Richard III may be the Rodney Dangerfield of sovereigns. He “got no respect” by Shakespeare (in my favorite play, Richard III) and appears to have gotten even less respect in his burial. Indeed, if a recent human skeleton recovered under a parking lot proves to be Richard III, he came close to be dug up and thrown out by a construction crew in the nineteenth century. Indeed, the Queen mother’s words to her hated son in the play appears to have been an omen: ““Bloody thou art, bloody will be thy end; Shame serves thy life and doth thy death attend.”
The grave escaped destruction in the nineteenth century by only 12 inches. If true, people later parked daily over the grave of the sovereign best known for exclaiming in the play: “A horse, a horse, my kingdom for a horse.”

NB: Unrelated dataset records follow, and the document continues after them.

DFT results

As measured, unstrained AlAs (zinc blende, F-43m) has a highest zone-centre phonon of 363 cm⁻¹ (Raman). Within r²SCAN+D3(BJ), aluminium arsenide ((110) plane strained biaxially by -0.75%) (remark: without LO-TO splitting) is found to have an ω_max(Γ) of 370 cm⁻¹.

Pd₃Cu₃Sn₂ (#187) was studied in MACE-MPA-0 (machine-learned potential) (remark: without LO-TO splitting), where its ω_max(Γ) equals 187 cm⁻¹.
Calculated properties

compound	space group	experiment	theory	remark	volume [Å^3/atom]
InNiMg	Pnma, no. 62	-	DFT-r2SCAN	-	18.8
Cu8AgPt3	C2/m, no. 12	-	DFT-PBEsol	-	12.8
Al2GeO5	Cmcm, no. 63	-	MACE-MPA-0 (machine-learned potential)	-	10.2
Mn2Fe2PtNi	Amm2	-	DFT-PBEsol	doubtful	11.5
SnPtCa	P-62m, no. 189	-	DFT-r2SCAN	-	22.1
CaO2	C2/c, no. 15	-	DFT-r2SCAN	-	12.3
Sr3GeO	Imma, no. 74	Sr3GeO (Pnma): volume 25.73 Å³/atom (diffraction)	MACE-MPA-0 (machine-learned potential)	-	25.8
Y3LaPo4	Pm-3m, no. 221	-	DFT-r2SCAN	-	33.1
IrPtSi	P4/nmm	-	DFT-r2SCAN	-	15.0
HfPtNiIn	F-43m	-	MACE-MPA-0 (machine-learned potential)	-	17.0
NiPt2	I41/amd, no. 141	-	MEAM (force field)	-	13.8
SnAg3	I4/mmm, no. 139	SnAg3 (Pmmn): volume 18.49 Å³/atom (diffraction)	DFT-PBEsol	-	18.2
[scalar-relativistic PBE0] an isolated pair of neutral Ir and Pt atoms, lowest electronic state found, classical scattering by the repulsive part of the potential, by centre-of-mass energy (remark: not checked against measurements): momentum transfer cross-section σ_mt at a collision energy of 100 eV = 5.40 Å², momentum transfer cross-section σ_mt at a collision energy of 300 eV = 3.69 Å², momentum transfer cross-section σ_mt at a collision energy of 1000 eV = 2.25 Å², momentum transfer cross-section σ_mt at a collision energy of 3000 eV = 1.33 Å²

The location fits with historical accounts. Richard III was believed to have been buried at Greyfairs, a medieval church, after he was killed at the Battle of Bosworth Field during the War of the Roses. The church later disappeared, but was traced by Leicester archaeologists to beneath the parking lot for the Leicester City Council offices.
In 1612, a man named Christopher Wren (it is not clear if he was related to the famous architect who was born in 1632) said that he found a 3-foot (1-meter) tall stone pillar in the garden that was inscribed, “Here lies the body of Richard III sometime King of England.”

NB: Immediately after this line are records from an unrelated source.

First-principles data

1. La$_{5}$Sb$_{3}$Br(10-10) surface [P6$_{3}$/mcm, No. 193], La-terminated, with La and Sb beneath: r2SCAN+rVV10 work function 2.9 eV
2. Ir$_{2}$TaMg(101) surface [I4/mmm, No. 139], Ir-terminated, with Ta beneath: DFT-r2SCAN work function 5.0 eV
3. bismuth diselenide (BiSe$_{2}$) [C2/m, No. 12], point defect $\mathrm{F_{Se}}$, Wyckoff position 4i (0.35, 0, 0.39), at the chemical potential limit that most favours the defect: r2SCAN+rVV10 with HSE06 band edges formation energy with Fermi level at valence band top (charge +1) 0.26 eV, formation energy with Fermi level at valence band top (charge 0) 1.28 eV, formation energy with Fermi level at valence band top (charge -1) 2.51 eV
4. Cu$_{2}$CdSnTe$_{3.6}$S$_{0.4}$ [I-42m, No. 121], random mixed crystal: r2SCAN+rVV10 mean nearest neighbour distances (Cu–Te) 2.57 Å, mean nearest neighbour distances (Cu–S) 2.29 Å, mean nearest neighbour distances (Cd–Te) 2.82 Å, mean nearest neighbour distances (Cd–S) 2.58 Å, mean nearest neighbour distances (Sn–Te) 2.79 Å, mean nearest neighbour distances (Sn–S) 2.52 Å
5. Mg2GeO4 [Pnma], (100) surface, ending in Mg over 2 O, from the bulk band edges: DFT-HSE06 ionization energy 6.7 eV
6. Cu2CdSnTe3S [Cm], (11-1) surface, ending in Te over Sn, from the bulk band edges: DFT-HSE06 electron affinity 4.4 eV
7. Pd$_{2}$La$_{2}$AsPO$_{2}$(100) surface [P4mm, No. 99], LaPdPO-terminated, with LaPdAsO beneath and, on the other side, LaPdAsO-terminated, with LaPdPO beneath: DFT-r2SCAN mean surface energy 0.94 J/m², mean tensile surface stress averaged over directions 0.9 N/m
8. BiAuCl6 [P-1], (101) surface, ending in Cl (out of 4 Cl) over Cl, Cl, 3 Cl (out of 4 Cl) and Cl, from the bulk band edges: DFT-HSE06 electron affinity 6.2 eV
9. TaCr2 [Fd-3m], (110) surface, ending in half a plane of Cr over TaCr: DFT-r2SCAN work function 4.4 eV
10. 4H-carborundum, $\mathrm{Cl_{C}}$–$\mathrm{B_{Si}}$ pair: DFT-r2SCAN lowest energy found relative to the nearest pair (charge +2, 3.61 Å apart) 1.91 eV
11. LiTaO3, neutral O vacancy, rhombohedral, charge 0: RPA+ on r2SCAN's orbitals (remark: this method missed its lab check) formation energy (against half a free O2 molecule) 6.87 eV
12. ordered CdTe$_{0.875}$Se$_{0.125}$(100) surface [F-43m, No. 216], terminated by a half-occupied layer of Cd, with 4 Te beneath, from the bulk band edges: r2SCAN+rVV10 electron affinity 4.3 eV
13. yttrium pentaphosphide (YP$_{5}$) [P2$_{1}$/m, No. 11], (10-1) facet, terminated by 2 P, with YP$_{2}$ beneath, from the bulk band edges: DFT-r2SCAN electron affinity 5.3 eV
14. SnAg$_{2}$TeSe$_{2}$ [Cmc2$_{1}$, No. 36], point defect $\mathrm{V_{Te}}$, at the chemical potential limit most favorable to the defect: r2SCAN+rVV10 with HSE06 band edges (remark: further charges may be stable) formation energy with Fermi level at valence band top (charge 0) 2.21 eV, formation energy with Fermi level at valence band top (charge -2) 2.91 eV
15. monoclinic hafnium dioxide [P2$_{1}$/c, No. 14], $\mathrm{N_{O}}$–$\mathrm{C_{O}}$ pair: DFT-HSE06 (remark: the host may rearrange around C_O–N_O(+5); a level of C_O–N_O may be missing) transition level above valence band (+5/+3) 2.16 eV, transition level below conduction band (+5/+3) 3.53 eV
16. YV$_{x}$Al$_{1-x}$O$_{3}$ (x = 0.75) [Pnma, No. 62], random mixed crystal: r2SCAN+U mixing energy 7.6 meV/atom, interaction parameter 0.204 eV per shared site, net spin moment 0.30 μB/atom, density 5.48 g/cm³, volume above Vegard's law 0.2 %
gallium-doped SiGe (F-43m) with a dopant concentration of 8.7×10²⁰ atoms/cm³ (3.7% of the silicon replaced) (periodically doped ordered alloy, neutral impurities, r2SCAN cell parameters from before doping, excluding SOC) was studied in LAK on r2SCAN geometries (remark: not checked against measurements), where its Fermi level below the valence band edge equals 0.318 eV and its Fermi level below the conduction band edge equals 1.333 eV.

Within r2SCAN on r2SCAN+rVV10 geometries, 2H-WSe2 (P63/mmc) with As on 1% of the Se sites (3.2×10²⁰ cm⁻³) (bulk layered crystal, periodic array of neutral dopants, at the undoped r2SCAN+rVV10 lattice, no spin-orbit coupling) (remark: not checked against measurements; the sampled k-points may miss some valleys) is found to have a Fermi level below the valence band edge of 0.177 eV and a Fermi level below the conduction band edge of 1.284 eV.

Within LAK on r2SCAN geometries, B-doped Ge (Fd-3m, 2.0×10²⁰ cm⁻³, 0.463 at.% substitutional B) (periodic neutral impurities, r2SCAN lattice of the undoped host, spin-orbit coupling neglected, conduction band minimum taken at the L point) (remark: not checked against measurements) is found to have a Fermi level below the valence band edge (undoped host with as many holes in rigid bands) of 0.150 eV and a density of states at the Fermi level (undoped host with as many holes in rigid bands) of 2.1e+21 per eV per cm³.

Within r2SCAN, Si3Ge (P-4m2) at a substitutional Al doping level of 1.5×10²¹/cm³ (12.5% of Ge positions) (periodically doped ordered alloy, neutral impurities, r2SCAN cell parameters from before doping, excluding SOC) (remark: not checked against measurements) is found to have a Fermi level below the valence band edge (undoped host with as many holes in rigid bands) of 0.430 eV and a density of states at the Fermi level (undoped host with as many holes in rigid bands) of 5.9e+21 per eV per cm³.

With PBEsol, we obtain for Al5P2As2N (R3m) a formation energy of -0.46 eV/atom.
With optPBE-vdW, we obtain for BaPdBi2 (Cmcm) a formation energy of -0.67 eV/atom.
Calculations on HfCu₃S₄ (P4̄3m) with r2SCAN-L yield a formation energy of -0.70 eV/atom.
Calculations on TlSbS3 (Cmc21) with vdW-DF3-opt2 yield a formation energy of -0.26 eV/atom.
With SCAN+rVV10, we obtain for TiAuZn2 (Fm-3m) a formation energy of -0.32 eV/atom.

Even more intriguing is the fact that the skeleton shows signs of trauma to the skull and back before death, which would be consistent with a battle injury. Richard was struck down (only the second such king to die on a English battlefield) in August 1485 in facing Henry Tudor, 2nd Earl of Richmond and later King Henry VII. Accounts indicate that Richard III fought exceptionally bravely and well in the battle. By some accounts, Sir Wyllyam Gardynyr killed King Richard III with a poleaxe to the head. The Welsh account says “Richard’s horse was trapped in the marsh where he was slain by one of Rhys Thomas’ men, a commoner named Wyllyam Gardynyr.”

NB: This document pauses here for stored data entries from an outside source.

Simulation summary

formula & space group & system & functional & V/N [Å3/atom] \\
\hline
Y3Sc2AlN6 & P3m1 & P3m1 order with 14% unlike pairs & PET-MAD-S 1.6 (machine-learned potential) & 12.5 \\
Simulation summary

crystal  space group  system  functional  remark  result  experiment
MgZnO2  No. 8  -  DFT-LDA  -  electron effective mass 0.25 m_e  -
CsTlPtCl3Br3  No. 160  -  r²SCAN  doubtful  hole mass (harmonic mean over directions) 1.548 m_e  -
Bi2PbSnO6  No. 148  -  HSE  -  theoretical band gap 2.8 eV  -
MoO3  -  2D sheet  HSE06@PBE  -  ionization potential 9.6 eV  -
CuO  No. 131  -1.2% isotropic strain within the (001) plane  WC  -  volume 11 Å³/atom  unstrained CuO (C2/c): volume 10.13 Å³/atom (diffraction)
monteponite (CdO)  -  -  PBE+U  -  shear modulus (Hill average) 52.98 GPa; Young's modulus (Hill average) 141.5 GPa; Poisson's ratio (Hill average) 0.335; longitudinal speed of sound in a polycrystal 5.183 km/s; transverse speed of sound in a polycrystal 2.582 km/s; elastic Debye temperature 363.0 K  Debye temperature 450 K
KLaTi2O6  I-42m  +0.8% biaxial strain in the (001) plane  PET-OMat-S (machine-learned potential)  -  energy relative to the unstrained cell 1.425 meV/atom; mean in-plane stress, positive in tension 2.323 GPa  -
In2TeN  No. 74  -  r²SCAN  -  density of states within about 0.2 eV of the Fermi level 0.432 states/eV per atom  -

- trigonal ZnMnPI (P3m1, No. 156): DFT-PBEsol (remark: not the ground state; doubtful: it includes the strain energy of another functional's geometry) formation enthalpy -0.01 eV/atom
- TiSiGe (F222): DFT-PBEsol formation enthalpy -0.57 eV/atom
- rhombohedral Ga3In2P5 (R3m, No. 160): DFT-PBEsol formation enthalpy -0.29 eV/atom
- SnP2 (Pa-3): MACE-MPA-0 (machine-learned potential) formation enthalpy -0.01 eV/atom
- monoclinic Ni4PdCoFe2 (C2/m, No. 12): MACE-MPA-0 (machine-learned potential) formation enthalpy -0.03 eV/atom
- orthorhombic Zr3HfO8 (Pmmm, No. 47): DFT (r2SCAN) (remark: doubtful: it includes the strain energy of another functional's geometry) formation enthalpy -3.77 eV/atom
- cubic InNa (Fd-3m, No. 227): MS2 (remark: doubtful: it includes the strain energy of another functional's geometry) formation enthalpy -0.16 eV/atom
- orthorhombic WNbCN (Pmm2, No. 25): SevenNet-l3i5 (machine-learned potential) formation enthalpy -0.46 eV/atom
- cubic InHf3N4 (Pm-3m, No. 221): PET-OMAD-S (machine-learned potential) formation enthalpy -1.29 eV/atom
- Sn2CN4 (Aea2): DFT-PBEsol formation enthalpy 0.26 eV/atom
- tetragonal BiFe2LiO4 (P4/nmm, No. 129): PBE+U formation enthalpy -1.65 eV/atom
- Ga2PAs (P3m1), P3m1 order with 33% unlike pairs: DFT-PBEsol formation enthalpy -0.35 eV/atom
- rhombohedral Nb4TaN5 (R-3m, No. 166): PET-OMat-S (machine-learned potential) formation enthalpy -0.91 eV/atom
- monoclinic NbTa3C4 (C2/m, No. 12): TPSS (remark: doubtful: it includes the strain energy of another functional's geometry) formation enthalpy -0.71 eV/atom
- cubic cadmium cobaltite (Fd-3m, No. 227): PBE+U formation enthalpy -1.35 eV/atom
- CdAs (Pbca): DFT (r2SCAN) formation enthalpy -0.16 eV/atom
- tetragonal TiZr3O8 (P4/mmm, No. 123): DFT (r2SCAN) formation enthalpy -3.50 eV/atom
- trigonal cesium bismuth double molybdate (P-3m1, No. 164): DFT-PBEsol formation enthalpy -1.98 eV/atom
- trigonal Sc2LuLaO6 (P-3m1, No. 164): MS2 (remark: doubtful: it includes the strain energy of another functional's geometry) formation enthalpy -3.52 eV/atom
- rhombohedral Ge2TiSnO6 (R3m, No. 160): MACE-MPA-0 (machine-learned potential) formation enthalpy -1.91 eV/atom
- GaInY2As4 (P4/mmm): PET-OMAD-S (machine-learned potential) formation enthalpy -0.69 eV/atom
- In4Ga2Sb3As3 (Cm): DFT (r2SCAN) (remark: doubtful: it includes the strain energy of another functional's geometry) formation enthalpy -0.29 eV/atom
- KLaBiTaO6 (P4mm): DFT-PBE formation enthalpy -2.45 eV/atom
- Hf2ZrNbO8 (Pmm2): rSCAN (remark: doubtful: it includes the strain energy of another functional's geometry) formation enthalpy -3.54 eV/atom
{"compound": "zinc-blende ZnS", "space_group": "F-43m", "method": "PBE", "remark": "without LO-TO splitting", "highest Γ-point phonon frequency [cm⁻¹]": 263, "observed": "highest zone-centre phonon = 276.9 cm⁻¹ (inelastic neutron scattering at room temperature)"}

Computed values

| Crystal | Case | Method | Remark | Result |
|---|---|---|---|---|
| B2H6 over fluorinated β-Ga2O3(010) bearing F at 2.9 nm⁻² in terminal and 8.7 nm⁻² in bridging sites | coverage 0.73 per nm², intact | r²SCAN+rVV10 | the surface is metastable, as it has a lower form | shortest bond from adsorbate H to surface Ga 1.88 Å; largest adsorption-induced change in B-H bond length 0.037 Å |
| SiH4 on an initially clean (110) surface of GaSb | coverage 0.63 per nm², intact | r²SCAN+rVV10 | - | shortest bond from adsorbate H to surface Ga 2.16 Å; largest adsorption-induced change in Si-H bond length 0.027 Å |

compound & symmetry & system & method & remark & result & experiment \\
\hline
C14 ZrMn2 & P63/mmc & - & LDA & - & density of electronic states g(E) within roughly 0.4 eV on either side of the Fermi level 1.359 states/eV per atom; highest spin moment of any atom 0.000 μ_B & - \\
CaCdZnS$_{3}$ & #156 & (0001) plane strained biaxially by +1% & vdW-DF-C09 & - & theoretical E$_{g}$^dir 1.627 eV & - \\
CuAu-ordered Ga$_{0.5}$In$_{0.5}$Sb & - & - & MACE-MPA-0 (machine-learned potential) & - & V/N 32.9 Å³ per atom & - \\
Na$_{4}$Ti$_{3}$V$_{2}$O$_{12}$ & #147 & - & PBE+U & - & V/N 11.4 Å³ per atom & - \\
Mn3Ga & Pm-3n & - & PBE & - & theoretical band gap 0.00 eV & Mn3Ga (tetragonal DO22, I4/mmm): band gap 0 eV (a metal, no gap) \\
half-Heusler TiCoSb & #216 & (111) in-plane biaxial strain of -3%, no out-of-plane cell relaxation & GW (G0W0@PBEsol) & - & theoretical E$_{g}$^dir 2.241 eV & - \\
calcite-type FeBO3 & R-3c & spins alternating (0001) planes & r2SCAN & - & theoretical E$_{g}$^dir 1.674 eV & - \\
HfZr6TiN8 & P2/m & -3% uniaxial strain along [010] & r2SCAN & - & density of electronic states g(E) within roughly 0.4 eV on either side of the Fermi level 0.314 states/eV per atom; strain energy per atom 13.29 meV per atom; uniaxial stress (tension positive) -12.14 GPa & - \\
ordered Cd$_{0.375}$Zn$_{0.625}$ & #25 & P = 6 GPa & PBEsol & - & V/N 15.6 Å³ per atom & - \\
Ag$_{3}$AsSe$_{3}$ & #161 & - & SCAN & - & E$_{f}$ -0.11 eV per atom & formation enthalpy -102 kJ/mol (at 298 K, by electromotive force measurements) \\
Ta$_{3}$Nb$_{3}$C$_{2}$N$_{4}$ & #8 & P = 7.5 GPa & PBEsol & - & maximum distance from Nb to its first-shell neighbors 2.215 angstrom; volume change -2.072 % & - \\
3R-MoSSe & R3m & +1% uniaxial strain along [11-20] & rev-vdW-DF2 & - & V/N 19.5 Å³ per atom & - \\
Ti$_{2}$HfCN$_{2}$ & #44 & - & PBE & - & V/N 10.7 Å³ per atom & - \\
rock-salt AgBr & #225 & (111) plane strained biaxially by +0.5% & r2SCAN & without LO-TO splitting & highest Γ-point phonon frequency 83 1/cm & unstrained AgBr (Fm-3m): highest zone-centre phonon 79 cm⁻¹ (290 K, far-infrared reflection) \\
ordered PbSe$_{0.5}$Te$_{0.5}$ & #26 & (100) plane strained biaxially by +3% & PBEsol & - & V/N 32.5 Å³ per atom & - \\
beta-GaS & P63/mmc & +4.5% biaxial strain in the (0001) plane & PBE+D3 & - & V/N 23.5 Å³ per atom & unstrained GaS (P63/mmc): volume 21.57 Å³/atom (diffraction) \\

First-principles data

Within HSE06, Bi2AlS4Cl [C2/m] (at 1.5 GPa) is found to have a unit-cell parameter a of 11.96 angstrom, a lattice constant b of 3.741 angstrom, a c-axis length of 9.085 angstrom, a ρ of 5.643 g/cm³, a mean NN distance of 2.548 angstrom and a mean Al-site bond distance (CN = 6) of 2.445 angstrom. LiRh₇ [Fm3̄m] was studied in r2SCAN, where its volume per atom equals 13.4 A^3/atom.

If found, Richard III is more fortunate than his alleged victims, the sons of his brother the late King Edward IV who were believed murdered upon the order of Richard while in the Tower of London. He had previously arranged them to be declared illegitimate to clear his own path to the Crown.
At last, Richard can have one more day in the sun: “Shine out, fair sun, till I have bought a glass, That I may see my shadow as I pass.”